In the spirit of Spring Cleaning, I have been going through each of my writing projects. Every one of the little dears has been getting a read with fresh eyes and assigned a set of goals. I even wrote a query letter.
Holy smokes, there's an iron in the fire!
It's not just the arrival of spring that put a bee in my bonnet. The clock is ticking.
School ends on June 5th. I have 53 days, 3 hours and 39 minutes to get the "Stolen Swarm" ship shape and submission ready and finish writing the first draft of "Obgin."
I'm laughing at something I wrote to my son 5 years ago.
Apologies to My Six Year Old
I am sorry the dinosaurs are extinct.
Truly I am.
I am sorry I let your sister wear your Yoda underwear to school.
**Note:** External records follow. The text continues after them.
formula & symmetry & system & theory & result \\
\hline
zirconium titanium nitride (ZrTi5N6) & C2/m & (100) facet & an ML model of the study of adsorption in HSE06 (starting from r²SCAN+rVV10's structures) & CO adsorption energy (HSE06) -0.6 eV \\
Al-Rh-Bi compound Al2Rh4Bi3 & Cmce & (110) facet & ML-RPBE & Ead of H using RPBE -0.3 eV \\
Cr2V2Ti2Na3O12 & P21/c & (100) facet & ML-RPBE & Ead of H using RPBE -0.1 eV \\
double perovskite TaNdSr2O6 & - & (100) facet & ML-RPBE & Ead of N using RPBE 2.0 eV \\
Ag-Ga-Al compound Ag3GaAl5 & P3m1 & (10-12) facet & ML-BEEF-vdW, on RPBE's structures & O adsorption energy (BEEF-vdW) -1.5 eV \\
Ni & Fm-3m & (111) surface & ML-r2SCAN & S adsorption energy (r2SCAN) -2.0 eV \\
Ni-Cu compound Ni5Cu3 & C2221 & (101) facet & ML-RPBE & RPBE adsorption energy of OH 0.0 eV \\
Y6Cr2Ge3N3 & Immm & (011) surface & an ML model of the study of adsorption in HSE06+D4 (starting from r²SCAN's structures) & OH adsorption energy (HSE06+D4) -2.5 eV \\
Mg3GeO5 & Cmcm & (130) surface & ML-RPBE & RPBE adsorption energy of OH 1.3 eV \\
Sc-W-Re compound Sc3WRe5 & Imma & (100) facet & ML-r2SCAN & S adsorption energy (r2SCAN) -3.6 eV \\
Ti3Ge2N & P-3m1 & (10-14) facet & an ML model of the study of adsorption in HSE06 (starting from r²SCAN's structures) & HSE06 ΔE_ads(Cl) -1.8 eV \\
calcium hafnium lanthanum carbide (CaHf2LaC5) & P2/m & (101) facet & an ML model of the study of adsorption in HSE06+D4 (starting from r²SCAN+rVV10's structures) & CO adsorption energy (HSE06+D4) -2.1 eV \\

A fitted model's guesses for materials that may not exist (not first-principles results):

Formula, Symmetry, Case, Functional, Remark, Result
triclinic NiPt, "P-1, no. 2", -, ML-DFT-r2SCAN, -, plasma frequency 4.95 eV
rhombohedral CaCl5CsMn, "R-3m, no. 166", -, ML-DFT-HSE06, -, predicted band gap 5.73 eV
monoclinic In7O12Sc, "Cm, no. 8", -, ML-DFT-HSE06, -, predicted band gap 2.87 eV
LaSn3 on AlGaSb2(001), -, -, ML-DFT-r2SCAN, -, interface energy 0.04 J/m²
orthorhombic BiInS3, "Pnma, no. 62", hydrogen at an interstitial site (H_i), ML-DFT-HSE06, further charges may be stable, transition level above valence band (+1/0) 2.15 eV
NaInSb4, F222, -, ML-G0W0 with spin-orbit coupling, -, predicted band gap 0.82 eV
amorphous As6Sb66Te28, -, -, ML-r2SCAN+rVV10, a learned potential made the glass, formation energy 0.08 eV/atom
AuCa on amorphous ZrO2, -, -, ML-DFT-r2SCAN, a learned potential made the glass, unrelaxed work of separation 2.45 J/m²
tetragonal DyIn3Mg2, "P4/mmm, no. 123", -, ML-DFT-r2SCAN, -, plasma frequency 5.62 eV
NbAl3/ZnS(001) interface, -, -, ML-r2SCAN with HSE06 band edges, this method failed a lab check, electron barrier 0.91 eV
a-Si0.64Al0.36O0.75N0.72, -, -, ML-r2SCAN+rVV10, a learned potential made the glass, formation energy -2.04 eV/atom
tetragonal Al4GeSb2Te, "I-4, no. 82", "neutral aluminum-site vacancy (V_Al), Al-rich", ML-r2SCAN+rVV10, -, defect formation energy 2.51 eV
hexagonal Al2FeZr6, "P-62m, no. 189", (21-31) surface plane, ML-DFT-r2SCAN, -, work function 3.67 eV
orthorhombic AsF4P3Sr8, "Aea2, no. 41", -, ML-DFT-HSE06, -, electronic permittivity 5.20
triclinic C3HgLiN3O3, "P-1, no. 2", -, ML-DFT-r2SCAN, -, mean electron mass 2.17 electron masses
orthorhombic KN30W19, "Amm2, no. 38", (111) surface plane, ML-DFT-r2SCAN, -, work function 4.54 eV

Estimates, from a fitted model

# ML-estimated energy gap [eV]; ML-estimated volume modulus [GPa]
HfSe$_{1.5}$Te$_{0.5}$ 0.68 36
Ge$_{0.9}$Si$_{0.1}$S 1.78 32
NaHoZnTe3 1.60 27
K0.97In0.8Ge0.03Se2 2.46 21
Sb$_{1.76}$Cr$_{0.24}$Te$_3$ 0.22 36
GaP$_{0.77}$Sb$_{0.23}$ 1.77 79
Zn$_2$MoSO$_7$ 4.35 41
Tl$_{1.8}$V$_6$S$_{3.6}$O$_{2.4}$ 0.26 90
YMnTe$_3$Cu 0.86 41
orthorhombic Ca$_{0.08}$Zn$_{0.92}$GeN$_2$ (Pna2$_1$, orthorhombic) 3.12 170
Na$_2$SnSO$_6$ 4.53 60
Ag$_{0.6}$Na$_{0.4}$NbO$_3$ 2.83 140
orthorhombic TlSnPS$_4$ (Pna2$_1$, orthorhombic) 2.29 19
Hg$_3$Bi$_2$(SI$_4$)$_2$ 2.10 18
Ta$_2$ZnPb$_3$O$_9$ 3.50 110
Ga$_{0.85}$In$_{0.15}$P 2.24 80
Ga2Te2S 1.53 38
V$_2$FeO$_6$ 1.37 78
tetragonal Bi$_{0.3}$Au$_{0.7}$NaOSe (P4/nmm, tetragonal) 1.19 37
Cs$_3$Dy$_{0.28}$Sb$_{1.72}$Br$_9$ 2.53 13
orthorhombic SiV$_4$S$_8$ (Imm2, orthorhombic) 0.49 90
Ga$_2$Ag$_2$GeSe$_6$ 1.96 40
BiHfS$_3$ 1.01 44
CuBiS2Br 0.95 43
C$_3$H$_6$Sb$_4$Cl$_6$ 2.58 11
NaCs2Er0.98Mo0.02Cl6 4.91 22
In$_{0.37}$Ga$_{1.63}$HgSe$_4$ 1.87 39
Fm-3m Cs2AgBi0.2Sb0.8I6 1.70 19
Rb$_2$Ti$_3$O$_7$ 3.41 90
Cr$_3$YTe$_6$ 0.17 47
RbDy2Cu3S5 2.13 61
TbTlAg$_2$Se$_4$ 0.95 45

Output of a DFT surrogate for real and hypothetical materials (not calculations).

Crystal & Functional & Remark & Work of separation [J/m²] \\
\hline
Y2GeI2 bilayer & ML-r2SCAN+rVV10 & this method failed a lab check & 0.218 \\
PGeTe bilayer & ML-r2SCAN+rVV10 & this method failed a lab check & 0.298 \\
SiGe2S6 bilayer & ML-r2SCAN+rVV10 & this method failed a lab check & 0.259 \\
bilayer FePS3 & ML-r2SCAN+rVV10 & this method failed a lab check & 0.269 \\
AlSb2S4Cl bilayer & ML-r2SCAN+rVV10 & this method failed a lab check & 0.348 \\
CrAgP2Se6 bilayer & ML-r2SCAN+rVV10 & this method failed a lab check & 0.262 \\
bilayer YTe3 & ML-r2SCAN+rVV10 & this method failed a lab check & 0.380 \\
CrAgAs2S6 bilayer & ML-r2SCAN+rVV10 & this method failed a lab check & 0.281 \\
bilayer FeAg2S4 & ML-r2SCAN+rVV10 & this method failed a lab check & 0.385 \\
CoOBr bilayer & ML-r2SCAN+rVV10 & this method failed a lab check & 0.256 \\
NiIrS4 bilayer & ML-r2SCAN+rVV10 & this method failed a lab check & 0.650 \\
TaV2Se2 bilayer & ML-r2SCAN+rVV10 & this method failed a lab check & 0.408 \\
LuOI bilayer & ML-r2SCAN+rVV10 & this method failed a lab check & 0.265 \\
Fe2Te5 bilayer & ML-r2SCAN+rVV10 & this method failed a lab check & 0.424 \\
GeCl2 bilayer & ML-r2SCAN+rVV10 & this method failed a lab check & 0.208 \\
VTe2 bilayer & ML-r2SCAN+rVV10 & this method failed a lab check & 0.361 \\
PtTe bilayer & ML-r2SCAN+rVV10 & this method failed a lab check & 0.712 \\
AgS bilayer & ML-r2SCAN+rVV10 & this method failed a lab check & 0.379 \\
Ca(OH)2 bilayer & ML-r2SCAN+rVV10 & this method failed a lab check & 0.461 \\
MgFe2Te4 bilayer & ML-r2SCAN+rVV10 & this method failed a lab check & 0.311 \\
NiPSi3 bilayer & ML-r2SCAN+rVV10 & this method failed a lab check & 0.397 \\
Ta2Pd3Te5 bilayer & ML-r2SCAN+rVV10 & this method failed a lab check & 0.355 \\
TaTe4I bilayer & ML-r2SCAN+rVV10 & this method failed a lab check & 0.289 \\
Na2Hf(OH)6 bilayer & ML-r2SCAN+rVV10 & this method failed a lab check & 0.456 \\
TaSi2Te3 bilayer & ML-r2SCAN+rVV10 & this method failed a lab check & 0.342 \\
Li2TeO3 bilayer & ML-r2SCAN+rVV10 & this method failed a lab check & 0.274 \\
NiPS3 bilayer & ML-r2SCAN+rVV10 & this method failed a lab check & 0.276 \\
Mg2Ga2Se5 bilayer & ML-r2SCAN+rVV10 & this method failed a lab check & 0.250 \\
Zr5P2S4 bilayer & ML-r2SCAN+rVV10 & this method failed a lab check & 0.374 \\
TiGeTe bilayer & ML-r2SCAN+rVV10 & this method failed a lab check & 0.462 \\
Ga2Te5 bilayer & ML-r2SCAN+rVV10 & this method failed a lab check & 0.280 \\
Bi3Se4 bilayer & ML-r2SCAN+rVV10 & this method failed a lab check & 0.315 \\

I am sorry you haven't lost any teeth yet.
Our family is dentally retarded. It will happen. Eventually.
I am sorry that I won't let you blame your sister for the dinosaurs extinction. She has done a lot of things to you. This is not one of them.
I am sorry the orange tom cat moved out. Some day you will realize that I cannot compete with the woman up the hill who buys him organic canned food and hires a pet psychic.
I am sorry I introduced you to opera. I didn't realize that it would make your sister louder.
I am sorry your father let you watch 2001.
I am sorry your sister learned to swim before you did.
I am sorry I said Star Wars is not a documentary.